I regularly get to play with amateur musicians (or hobby-musicians as I like to call them), and it can be one of the most rewarding things you do.
In working with them I meet highly intelligent people who loves art and loves to perform.
One time I was told by one of my hobby-musicians colleagues that he had the pleasure of meeting so many great and nice professional musicians. And on the down side, he also got to meet a few professional musicians who was not very nice to him. This made me sad.
If we as professional musicians are not able to work with hobby-musicians without judging them, then we are failing tremendously.
It is not our job to judge others and their level of skill. It is our job to share our music as professional musicians. And that sometimes includes playing with non-professionals, and they should be treated the same way as any other musician.
Your level of playing does not mean you are any less of a musician, and you should not accept being treated any different than a professional.
In my more than ten years of working as a musicians I have decided on not judging others on their level of playing. Everyone is doing their best, and not everyone has chosen to spend all their life on becoming the best musicians possible.

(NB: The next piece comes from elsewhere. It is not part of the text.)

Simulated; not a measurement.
{"formula": "Na4VS4", "space_group": "I-42m", "property": "refractive index and optical absorption", "method": {"name": "r²SCAN+rVV10 by independent particles, moved to HSE06's gap, without excitons, local fields, phonons or spin–orbit coupling", "program": "dft", "known_error": "We have no test on magnets, and in our tests on 54 other crystals with direct gaps over 1.2 eV, it missed the refractive index measured below the gap by 3% on average."}, "notes": ["HSE06 can open a false gap in a magnetic chalcogenide, pnictide or intermetallic compound of V, Cr, Fe, Co or Ni that is really a metal, or make a real gap far too wide: in one of our tests three times the measured one.", "The onsets share the error of HSE06's gap. In our tests on 44 magnetic insulators of 3d metals, HSE06 missed the measured gap, mostly an edge of absorption, by 0.7 eV on average, and was usually too wide.", "The remaining notes are on the crystal's structure and ground state.", "Without a U, the gap in r²SCAN+rVV10 of a compound with moments on an open d shell can be several times too narrow.", "r²SCAN+rVV10 can choose the wrong magnetic order, or give one to a crystal that really has none."], "caution": "Some of these results are doubtful; see the notes after them.", "structure": {"cell": {"a": 6.564, "c": 10.728}, "sites": [["Na", "4c", 0, 0.5, 0], ["Na", "4e", 0, 0, 0.3093], ["V", "2a", 0, 0, 0], ["S", "8i", 0.1983, 0.1983, 0.1178]], "relaxed_in": "r²SCAN+rVV10", "starting_structure": "a calculated one from the Alexandria database"}, "values": {"refractive_index_at_long_wavelengths": 1.92, "electronic_permittivity": 3.7, "refractive_index_at_589_nm": 2.04, "refractive_index_at_589_nm_by_polarisation": {"across c": 2.03, "along c": 2.08}, "birefringence_at_long_wavelengths": 0.026, "birefringence_at_589_nm": 0.057, "abbe_number": null, "onset_of_direct_absorption_at_1_per_μm_eV": 2.85, "onset_above_band_gap_eV": 0.83, "onset_of_direct_absorption_at_10_per_μm_eV": 2.95, "direct_absorption_at_589_nm_per_μm": 0, "efficiency_of_an_ideal_solar_cell_0.5_μm_thick_by_direct_absorption_percent": 5.4}, "ground_state": {"method": "r²SCAN+rVV10", "program": "dft", "energy_above_hull_meV_per_atom": 88, "magnetic_order": "antiferromagnetic", "kind_of_order_is_decided_in_this_method": false}, "notes_on_the_results": {"notes": ["Every transition is moved up by 1.63 eV, which makes the least direct gap 2.13 eV, as in HSE06. The band gap in HSE06 is 2.03 eV, and without phonons nothing is absorbed between the two.", "The transition across r²SCAN+rVV10's least direct gap is forbidden or nearly so: its Kane energy 2|p|²/m is under 0.01 eV. No transition at that point up to 3.0 eV higher has a mean Kane energy of 1 eV.", "Direct absorption that is under 1 per μm, but can still matter in a thick piece, begins at the least direct gap of 2.13 eV.", "The polarisations' onsets lie close together: their spread, from where one reaches 1 per μm to where all do, is 0.03 eV.", "Up to 9 eV, the mean ε₂, smoothed by 0.1 eV, has 5 peaks, of which the lowest in energy and the most prominent are 1.3 at 3.0 eV, 2.5 at 3.8 eV, 4.0 at 5.6 eV and 4.7 at 6.6 eV.", "The mean index rises by 0.1087 from 656 to 486 nm, for an Abbe number of 9.6, which doesn't count, since the crystal absorbs at or near those wavelengths.", "Sunlight (AM1.5G) offers 14.0 mA/cm² above the band gap of 2.03 eV, of which a film 500 nm thick on a mirror, with no reflection at its front, absorbs 3.5 by direct transitions. With only the radiative loss of a perfect absorber with that gap, a film's efficiency would be 5.4%. That is as uncertain as the absorption near the edge.", "The shift exceeds the gap that it corrects, so the strength of the absorption near the edge is uncertain. Where that absorption is strong, the index is uncertain too, even at long wavelengths. In a magnet one shift for all transitions is crude, and those within an ion's own shell, which colour many such crystals, are missing.", "The order of its spins splits polarisations that the given structure makes alike, so the spread of the onsets is unsure, and the birefringence may owe something to that order.", "The remaining notes are on the crystal's structure and ground state.", "The magnetic order is undecided, since the lowest states are too close to rank with confidence.", "The gap depends on the order: in r²SCAN+rVV10 and on the same k-points, another state, with a net moment of 1.0 μB per formula unit, has no gap."]}, "run_times": {"this_property": ["HSE06 single point with band energies (18 atoms, 3×3×3 k-mesh, bands at 7 k-points, spin-polarised): 66 s on 16 vCPUs (Intel Xeon).", "r²SCAN+rVV10 single point with independent-particle optics (18 atoms, 216 k-points, 167 bands, k·p interpolation between the k-points, spin-polarised): 1.9 min on 16 vCPUs (Intel Xeon).", "r²SCAN+rVV10 single point with independent-particle optics (18 atoms, 216 k-points, 1 k-point for the optics, 33 empty bands, spin-polarised): 49 s on 16 vCPUs (AMD EPYC).", "Together these used 61 vCPU-minutes."]}}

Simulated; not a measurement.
{"formula": "GeO", "space_group": "Pca2_1", "property": "point defect", "of": {"defect": "interstitial O"}, "method": {"name": "DD-RSH-CAM supercell at one k-point, with the atoms held where r²SCAN+rVV10 left them after a search in PBEsol, and corrected for its size", "program": "VASP 6.6.1, with our DFT code for the band gap and the permittivities, and pydefect 0.10.1 for the correction"}, "notes": ["Charges from 0 to −2 were calculated, in a supercell of 64 atoms whose images lie 10.5 Å apart. There, at one mean-value k-point, away from Γ, VASP relaxed eleven defect structures with PBEsol, and then, with r²SCAN+rVV10, the best at each charge that the defect held. A relaxation stops, often at its first step in the second functional, once it is predicted to gain under 4 meV more in the first or 8 meV in the second, and that gain is counted. One that runs out of steps may have up to 50 meV left. The size correction (after Kumagai and Oba) uses a static permittivity of 8.1 to 11.7 by axis.", "VASP then ran DD-RSH-CAM on four of the defect's structures and on the perfect cell, with the atoms held. Those are the states that were stable in r²SCAN or might become so, and the hybrid hasn't tested any other charge. The valence-band top is the perfect cell's highest level, moved by r²SCAN's step from its k-point to the true top, and the gap of 3.2 eV is DD-RSH-CAM's by our DFT code. DD-RSH-CAM's share of exact exchange falls from 100% at short range to 20% at long range, which is the inverse of the crystal's electronic permittivity, and is half way between at 0.4 Å.", "Only the nearest neighbours are listed, so longer bonds may be left out.", "In our tests on nine oxides of Zn, Cd or main-group metals, DD-RSH-CAM's gap was always wider than the measured one, by 0.7 eV on average. So this gap may be too wide, and levels may lie nearer one edge or both than is given.", "The remaining notes are on the crystal's structure and ground state.", "The gap in r²SCAN+rVV10 is typically 20 to 30% too narrow, by our tests."], "caution": "Some of these results are doubtful; see the notes after them.", "structure": {"cell": {"a": 5.054, "b": 5.268, "c": 4.739}, "sites": [["Ge", "4a", 0.0372, 0.22, 0], ["O", "4a", 0.1232, 0.0951, 0.369]], "relaxed_in": "r²SCAN+rVV10", "starting_structure": "a guess, made by putting other elements into another crystal's structure, and relaxing or resizing it with learned potentials"}, "values": {"host_band_gap_eV": 3.24, "stable_charges": [0, -2], "further_charges_may_be_stable": true, "transition_levels": [{"charges": "0/-2", "above_valence_band_eV": 1.95, "below_conduction_band_eV": 1.29}]}, "ground_state": {"method": "r²SCAN+rVV10", "program": "our DFT code", "energy_above_hull_meV_per_atom": 170, "magnetic_order": "none"}, "notes_on_the_results": {"notes": ["As the Fermi level rises through the gap, the defect's charge goes from 0 to −2. (0/−2) lies 1.95 eV above the valence-band top and 1.29 eV below the conduction-band bottom. It takes more than one electron at once (negative U), and there the charge −1 lies 0.41 eV higher. No positive state was found to be stable in the gap.", "Counting from the valence-band top, the study from r²SCAN+rVV10's energies, in HSE06's gap of 2.7 eV, has (0/−2) at 1.34 eV. That puts (0/−2) 1.38 eV below HSE06's conduction-band bottom.", "At a charge of −2, it has 3 Ge at 1.92 to 2.12 Å. At a charge of 0, it has 1 Ge at 1.68 Å.", "At a charge of −1, DD-RSH-CAM leaves a force of 1.0 eV/Å, net of any in the perfect cell, on an atom of a localised state that misses being stable by 0.41 eV, so that state might gain up to some tenths of an eV by relaxing.", "No run was made at a positive charge, since the search stops where PBEsol shows no level of the defect's own for more holes, so such a state isn't ruled out."], "on_the_method": {"known_error": "This sort of defect wasn't checked systematically, but donors' levels deeper than 0.1 eV were 0.4 eV from measured ones on average, and anion vacancies' 0.2 eV."}}, "run_times": {"this_property": ["Our DFT code, r²SCAN DFPT permittivity and Born charges with their ground state (8 atoms, 108 k-points, further k-points of its own for the field's response): 10 s on 16 vCPUs (AMD EPYC).", "Our DFT code, RPA@r²SCAN dielectric matrix at one q-point with its ground state (8 atoms, 4 k-points, 1,133 empty bands, 150 eV screening cutoff): 14 s on 16 vCPUs (AMD EPYC).", "Our DFT code, DD-RSH-CAM single point (8 atoms, 5×5×5 k-mesh): 39 s on 16 vCPUs (AMD EPYC).", "Our DFT code, DD-RSH-CAM's screened stand-in single point with band energies (8 atoms, 5×5×5 k-mesh, bands at 2 k-points): 57 s on 16 vCPUs (AMD EPYC).", "Our DFT code, r²SCAN single point, 2 runs (8 atoms): 8 s (96 k-points) and 16 s (300 k-points) on 4 vCPUs (AMD EPYC).", "Our DFT code, r²SCAN single point with band energies, 2 runs (8 atoms, 96 k-points): 10 s (bands at 21 k-points) and 19 s (bands at 114 k-points) on 4 vCPUs (AMD EPYC).", "Our DFT code, HSE06 single point with band energies (8 atoms, 5×5×5 k-mesh, bands at 2 k-points): 34 s on 16 vCPUs (AMD EPYC).", "Our DFT code, r²SCAN single point with band energies (8 atoms, 192 k-points, bands at 4 k-points): 9 s on 4 vCPUs (AMD EPYC).", "Our DFT code, r²SCAN DFPT Γ-point phonons, permittivity and Born charges with their ground state (8 atoms, 108 k-points, further k-points of its own for the field's response): 20 s on 16 vCPUs (AMD EPYC).", "pydefect, finite-size charge corrections, 17 runs: 2 to 3 s each on 4 vCPUs (AMD EPYC), summing to 43 s.", "Its runs, timed or not, include those on the perfect crystal, and the semilocal search for the defect's structures."]}}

Actually I think hobby-musicians have something to teach us professionals about their love for music. Because we sometimes forget. Their relationship with music could be way better than ours, because they have kept playing as their hobby.
Since they do not have to make money out of it, or even have to practice everyday, usually they have a much better relationship with the music. They are happy to play, and happy to perform.
Often they see it as a privilege, but we professionals can sometimes forget that it truly is a privilege to get to play, and get to have it as our job.
It is not hobby-musicians job to strive to be on a professional level of playing, it is our job to accept them and treat them with respect, no matter what
It is the love for music that drives us. We all have in common that we love to play and we love the music. It gives us a life, a dream, a hobby, a goal.
We are all in the same boat, and it is our job as professionals to make sure that every musician knows that his or her playing is good enough, because it always is.
If you are not inspired, go work with hobby-musicians! Test it out, go to their rehearsal, watch them play and have fun with the music. See if you can adopt some of their joy! They can help us remember why we started in the first place.